If anyone wants to argue with me and tell me that Republicans are already in the information war then they’re going to have an uphill climb.
Those who get their news and information from the right places know the country is in trouble in every area due to the advance of nutty liberalism. The party that advances that failed ideology is the Democratic Party. Despite that, yesterday’s Rasmussen “Generic Congressional Ballot” poll shows that Americans would choose a Democrat over a Republican 41-35.
Here’s a bit of the text from the Rasmussen report:
Democrats have posted their largest lead on the Generic Congressional Ballot since early November, while Republicans have fallen to their lowest level of support in a year.
A new Rasmussen Reports national telephone survey for the week ending January 19 finds that 41% of Likely U.S. Voters would vote for the Democrat in their district’s congressional race if the election were held today, unchanged from the previous week. Thirty-five percent (35%) would choose the Republican instead, down two points from the previous survey. The Democrats have now led for three weeks in a row.
Here’s the link — I think the page is continually updated so the above text will change.
Few people are thinking at the level they need to — and I’m not talking about high, lofty theories. I’m talking low — street level, in the neighborhoods.
How often have you EVER heard a conversation discussing a) effective and far-reaching ways to get info to people AROUND the media, b) what the best political campaigns actually do to reach voters, c) what it is that the tea partiers do, don’t do, and should do?

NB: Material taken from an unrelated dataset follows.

These calculated values have been blurred a little, so none is exact

crystal & symmetry & case & theory & remark & result \\
\hline
HfO2 & Pca21 & substitutional Sc on the Hf site paired with Sc at a site normally held by Hf at nearest-neighbour distance & approximate HSE06 & the host may rearrange around Sc_Hf–Sc_Hf(+1); the host may rearrange around Sc_Hf(+1) & binding energy (positive if they attract) (Sc_Hf(0) + Sc_Hf(+1) → Sc_Hf–Sc_Hf(+1)) 0.98 eV \\
α-Al2O3 & - & complex of Ge replacing an Al atom and Hf at an Al site & approximate HSE06 & - & binding energy (Fermi level at mid-gap) -0.55 eV \\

On a weekly basis I still hear from people expressing despair, or giving up — especially on Illinois. That’s understandable on a number of levels.

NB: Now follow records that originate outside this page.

These calculated values have been blurred a little, so none is exact

alpha-quartz SiO2, zirconium-potassium pair (Zr_Si–K_i)
functional: approximate HSE06
remark: the host may rearrange around Zr_Si–K_i(-1); Zr_Si–K_i(-1) may not be converged
trap depth Ec − Et (+/-): 1.27 eV

wurtzite GaN, cadmium-manganese pair (Cd_Ga–Mn_Ga)
functional: approximate HSE06
donor ionization energy (+/0): 2.33 eV

α-Al2O3 in R-3c, Cl on O's site next to a vacancy of Al
functional: approximate HSE06
remark: Cl_O–v_Al can rearrange into a lower defect
trap depth Ec − Et (-/2-): 6 eV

First, they still aren’t seeing the kind of leadership we’re going to need to turn the country around. Second, they don’t know how they can practically make a difference. Third, when they do participate, the activities lead to incredible frustration, often because they’re alone, often because of the low caliber of the people they encounter who populate the Republican Party — especially in Illinois.
Everything is going to be frustrating until our side gets serious about entering the information war. Our researches and thinkers and commentators produce the kind of ammo that should bring victory — unfortunately that ammo isn’t used in anything but a micro capacity. As I’ve written often, even those with a sizable audience mostly just reach the choir.
Meanwhile, the uninformed and misinformed continue on their merry way, answering poll takers like the low information voters they are. Hey, none of this is fun to read or write, but as I recently read on a sign outside a church, “If the truth hurts, that means it’s working.”
Our side can learn macro-communications, but it’ll require creativity, innovation, and the activity of a lot of people at the state and local level. We can’t wait for National Review, the Heritage Foundation, or our elected officials to figure out that we’re not reaching enough people. Leadership will have to come from lower levels. From the streets. From the neighborhoods. But even those efforts will require leadership. But I repeat myself.